Airlines are starving for revenue. Checked bag fees are tapped out. Leisure travelers refuse to pay more for their carry-on. So why not fix the menu?

Charge extra.

Premium on-demand dining. You pre-order. You pay. The airline makes profit. You get food that doesn’t taste like heated cardboard.

Who pays? The people sitting in row two. The ones least price-sensitive. Why squeeze the coach traveler with another nickel for bags when the executive traveler might drop $45 for a hot, proper dinner on a three-hour flight?

I would. I would pay gladly.

My only fear is the death spiral. If I pay, does the included meal become edible trash? Possible. American has already served shelf-stable pasta to first class passengers. A dollar packet. In first class. How low can you go before it becomes an insult?

Low enough, apparently.

Delta has “Basic First.” No advance seats. No priority check-in. Just a plastic badge that says “first” with none of the benefits. Strip the perks. Keep the price. Sell the meal a la carte. But make it good. Make it worth the transaction.

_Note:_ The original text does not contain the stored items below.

Computed values

1. 1T-HfSe2 [P-3m1]: r2SCAN+rVV10 cell volume per atom 25.2 Å3/atom
2. Al₆P₂As₃Sb [Cm], +1.6% axial strain in the [001] direction: DFT (PBE) lowest zone-centre optic mode frequency (negative when imaginary) 75.93 cm^-1
3. HgCdO₂ [R3m], in the HgZnO₂ lattice: SevenNet-l3i5 (machine-learned potential) lowest zone-centre optic mode frequency (negative when imaginary) -53.63 cm^-1
4. GaSb [R3̄m]: DFT (PBEsol) cell volume per atom 28.8 Å3/atom
5. CaHgOS [P6₃mc], under biaxial strain of -0.8% in the (0001) plane: HSE06@PBE theoretical electronic band gap 1.75 eV
6. In3Ga2As5 [Cm], -3% biaxial strain in the (100) plane: DFT-LDA cell volume per atom 24.6 Å3/atom
7. GeSiC₂ [P3m1], under biaxial strain of -1% in the (0001) plane: WC theoretical electronic band gap 1.56 eV
8. Hg₅S₃SeTe [R3m], under biaxial strain of -1.5% in the (0001) plane: Stillinger-Weber (force field) cell volume per atom 26.7 Å3/atom
9. Ta₂NbSi₆ [C222], under biaxial strain of +2.4% in the (001) plane: DFT (PBE) lattice constant a 4.922 Å, b 8.529 Å, cell length c 6.549 Å, ρ_calc 7.529 g/cm3, mean nearest-neighbor separation 2.585 Å, smallest first-neighbour distance of niobium 2.621 Å
10. Ti₅Nb [Pmm2]: DFT (PBE) average DOS within approximately ±0.2 eV of the Fermi level 1.195 states/eV per atom
11. Sr2HfZrO6 [I4/m], -0.8% biaxial strain in the (001) plane: DFT (PBEsol) lattice constant a 5.680 Å, cell length c 8.325 Å, ρ_calc 6.689 g/cm3, mean nearest-neighbor separation 2.166 Å, smallest first-neighbour distance of zirconium 2.075 Å, longest Zr bond length in the first coordination shell 2.092 Å
12. SrInGe [Pnma], +1% uniaxial strain along [100]: DFT (PBEsol) average DOS within approximately ±0.4 eV of the Fermi level 0.347 states/eV per atom, strain energy per atom 0.481 meV atom⁻¹, uniaxial stress σ (positive in tension) 0.738 GPa
13. Mn₃GeC [Pm3̄m]: DFT (PBE) cell volume per atom 10.9 Å3/atom; vs experiment: Mn3GeC (I4/mcm): volume 11.68 Å³/atom (diffraction)
14. ReSSe [R3m]: rev-vdW-DF2 ΔHf -0.26 eV/atom
15. spinel Co₂SiO₄, under biaxial strain of +1.6% in the (110) plane: DFT (PBEsol) average DOS within approximately ±0.4 eV of the Fermi level 0.559 states/eV per atom, spin polarization near EF -99.33 %, largest local magnetic moment (spin contribution) 2.540 μ_B, strain energy per atom 4.907 meV atom⁻¹, mean in-plane normal stress in the tension-positive convention 5.231 GPa; vs experiment: unstrained Co2SiO4 (Pnma): ordered moment 3.9 μB (for Co, 4.2 K, Co1 (4a) site, neutron diffraction)
16. Al4As3Sb [Cm], -0.5% biaxial strain in the (010) plane: DFT (PBE) hole eff. mass (directional harmonic avg.) 0.218 mₑ, strain energy per atom 0.541 meV atom⁻¹, mean in-plane normal stress in the tension-positive convention -0.662 GPa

The catering infrastructure is there.

Look at the airlines that leave the US. ANA’s ramen. Singapore’s lobster thermidor. Etihad’s salmon biryani. Even their dim sum. These caterers know how to cook. They have the logistics. Why are US domestic flights an exception?

Food on international flights is often delicious. It must be logistically possible to serve this in domestic markets.

It already exists in economy elsewhere. Austrian Airlines did paid pre-order meals in coach via DO & CO back in 2012. €15 for a real meal. Czech Airlines sells premium wine like Moët & Chandon Rosé in the back of the plane. airBaltic’s paid menu looks actually appetizing.

Think about the economics.

First class has fewer passengers. Easier to manage inventory. If a business traveler opts for the €45 lobster instead of the free sad salad, the airline wins twice. Revenue up. Cost of the default meal saved. It is not zero-sum. It is an upgrade.

Raising revenue by selling a better product is a business model. Charging for the right to sit in the front because the economy cabin smells like despair is just taxation.

One is sustainable. The other breeds resentment.

Would you pay? If the steak wasn’t rubbery, if the wine wasn’t boxed, would you hand over the extra cash for the meal in front of you? Or do we just have to keep chewing on the crumbs until the seat breaks?